◆ Excerpted text:
Computed Attribute (CATR)

This is useful to compute extra set of attributes from the event stream as we ingest data from the source. For example: if we get attribute a, b, c,… etc. and we wish to compute a3 based on some logic, then we need to define that here. This is how it looks:

[
   {
      "name":"m",
      "type":9,
      "opnm":"MUL",
      "stat":3,
      "iatr":[
         "b",
         "c",
         "d"
      ],
      "seq":1,
      "order":0
   },
   {
      "name":"n",
      "type":11,
      "stat":1,
      "opnm":"comp_int",
      "iatr":[
         "g",
         "h"
      ],
      "seq":0,
      "order":1
   },
   {
      "name":"o",
      "type":5,
      "opnm":"string_add",
      "iatr":[
         "a",
         "b"

◆ Exercise goal:
In the text on computed attributes (CATR), what "opnm" value is given for the attribute named "n"? Answer with the value only, please.

◆ Record set:
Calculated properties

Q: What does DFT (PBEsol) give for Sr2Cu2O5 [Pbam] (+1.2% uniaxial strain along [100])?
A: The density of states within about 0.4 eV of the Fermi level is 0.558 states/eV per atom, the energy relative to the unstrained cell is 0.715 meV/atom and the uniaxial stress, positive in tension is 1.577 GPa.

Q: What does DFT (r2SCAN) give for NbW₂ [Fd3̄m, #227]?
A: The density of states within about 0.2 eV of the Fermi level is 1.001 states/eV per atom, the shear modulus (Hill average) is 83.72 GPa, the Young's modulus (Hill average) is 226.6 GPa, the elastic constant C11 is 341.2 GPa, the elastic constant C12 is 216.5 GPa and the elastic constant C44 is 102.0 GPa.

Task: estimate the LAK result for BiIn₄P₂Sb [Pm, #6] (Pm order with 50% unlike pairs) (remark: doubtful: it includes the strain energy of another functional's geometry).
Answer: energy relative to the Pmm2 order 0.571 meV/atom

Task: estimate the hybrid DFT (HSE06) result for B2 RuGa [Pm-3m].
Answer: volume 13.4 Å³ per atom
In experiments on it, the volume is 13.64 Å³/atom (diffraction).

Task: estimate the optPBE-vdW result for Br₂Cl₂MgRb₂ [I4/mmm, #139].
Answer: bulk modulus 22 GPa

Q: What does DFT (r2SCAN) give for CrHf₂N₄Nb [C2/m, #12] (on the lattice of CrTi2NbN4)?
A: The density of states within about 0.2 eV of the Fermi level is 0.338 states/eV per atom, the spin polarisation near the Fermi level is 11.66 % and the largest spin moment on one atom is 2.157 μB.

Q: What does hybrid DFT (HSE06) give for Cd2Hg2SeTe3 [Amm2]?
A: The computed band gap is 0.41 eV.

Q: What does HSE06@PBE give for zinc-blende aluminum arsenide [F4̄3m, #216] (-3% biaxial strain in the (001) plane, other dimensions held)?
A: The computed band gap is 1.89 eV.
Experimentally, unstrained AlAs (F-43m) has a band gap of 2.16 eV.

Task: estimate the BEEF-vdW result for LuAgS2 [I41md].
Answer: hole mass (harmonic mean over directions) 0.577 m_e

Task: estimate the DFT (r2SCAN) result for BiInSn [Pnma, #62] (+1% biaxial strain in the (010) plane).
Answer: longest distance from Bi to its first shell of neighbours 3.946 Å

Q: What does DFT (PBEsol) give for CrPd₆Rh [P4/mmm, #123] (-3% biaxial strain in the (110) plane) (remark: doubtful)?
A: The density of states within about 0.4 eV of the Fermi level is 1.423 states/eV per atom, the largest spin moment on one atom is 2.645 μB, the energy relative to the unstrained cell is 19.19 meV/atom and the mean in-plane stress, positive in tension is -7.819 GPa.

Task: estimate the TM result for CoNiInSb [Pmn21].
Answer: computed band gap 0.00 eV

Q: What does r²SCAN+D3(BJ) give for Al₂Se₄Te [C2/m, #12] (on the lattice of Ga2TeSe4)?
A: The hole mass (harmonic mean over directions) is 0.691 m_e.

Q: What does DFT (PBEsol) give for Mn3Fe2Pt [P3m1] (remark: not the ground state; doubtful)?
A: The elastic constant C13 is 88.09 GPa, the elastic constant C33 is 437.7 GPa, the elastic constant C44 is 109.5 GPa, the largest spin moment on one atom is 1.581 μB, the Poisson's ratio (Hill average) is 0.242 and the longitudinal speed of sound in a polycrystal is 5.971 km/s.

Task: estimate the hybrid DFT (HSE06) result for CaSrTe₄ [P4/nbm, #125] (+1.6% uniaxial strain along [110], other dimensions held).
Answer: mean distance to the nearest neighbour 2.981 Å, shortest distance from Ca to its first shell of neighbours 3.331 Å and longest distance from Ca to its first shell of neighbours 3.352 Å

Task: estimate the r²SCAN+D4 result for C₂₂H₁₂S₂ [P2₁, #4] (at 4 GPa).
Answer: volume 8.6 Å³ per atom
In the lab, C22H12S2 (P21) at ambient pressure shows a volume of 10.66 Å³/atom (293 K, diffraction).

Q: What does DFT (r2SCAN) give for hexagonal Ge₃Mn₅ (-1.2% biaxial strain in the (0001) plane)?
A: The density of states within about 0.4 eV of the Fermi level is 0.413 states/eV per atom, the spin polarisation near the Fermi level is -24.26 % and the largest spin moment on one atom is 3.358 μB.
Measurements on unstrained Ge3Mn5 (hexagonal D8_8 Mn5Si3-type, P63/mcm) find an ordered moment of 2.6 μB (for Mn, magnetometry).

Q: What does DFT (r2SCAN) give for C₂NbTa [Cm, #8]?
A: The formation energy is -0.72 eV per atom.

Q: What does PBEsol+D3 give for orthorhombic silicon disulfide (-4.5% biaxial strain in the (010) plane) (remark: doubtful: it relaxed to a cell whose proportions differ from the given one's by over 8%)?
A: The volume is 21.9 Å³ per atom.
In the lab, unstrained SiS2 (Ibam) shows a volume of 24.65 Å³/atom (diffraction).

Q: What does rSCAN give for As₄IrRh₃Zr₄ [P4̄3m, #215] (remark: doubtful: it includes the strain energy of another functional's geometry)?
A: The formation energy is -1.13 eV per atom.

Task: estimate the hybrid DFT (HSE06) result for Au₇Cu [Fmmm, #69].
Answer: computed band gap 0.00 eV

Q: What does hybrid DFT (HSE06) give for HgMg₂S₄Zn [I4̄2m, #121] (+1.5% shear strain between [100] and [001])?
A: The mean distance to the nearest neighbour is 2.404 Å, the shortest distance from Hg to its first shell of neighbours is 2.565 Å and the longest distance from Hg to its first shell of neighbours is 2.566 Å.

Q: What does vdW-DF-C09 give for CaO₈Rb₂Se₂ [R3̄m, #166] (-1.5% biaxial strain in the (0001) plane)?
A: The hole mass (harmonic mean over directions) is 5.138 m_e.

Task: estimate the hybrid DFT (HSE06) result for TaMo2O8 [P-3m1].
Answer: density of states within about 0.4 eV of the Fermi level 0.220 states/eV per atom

◆ Answer to this task:
comp_int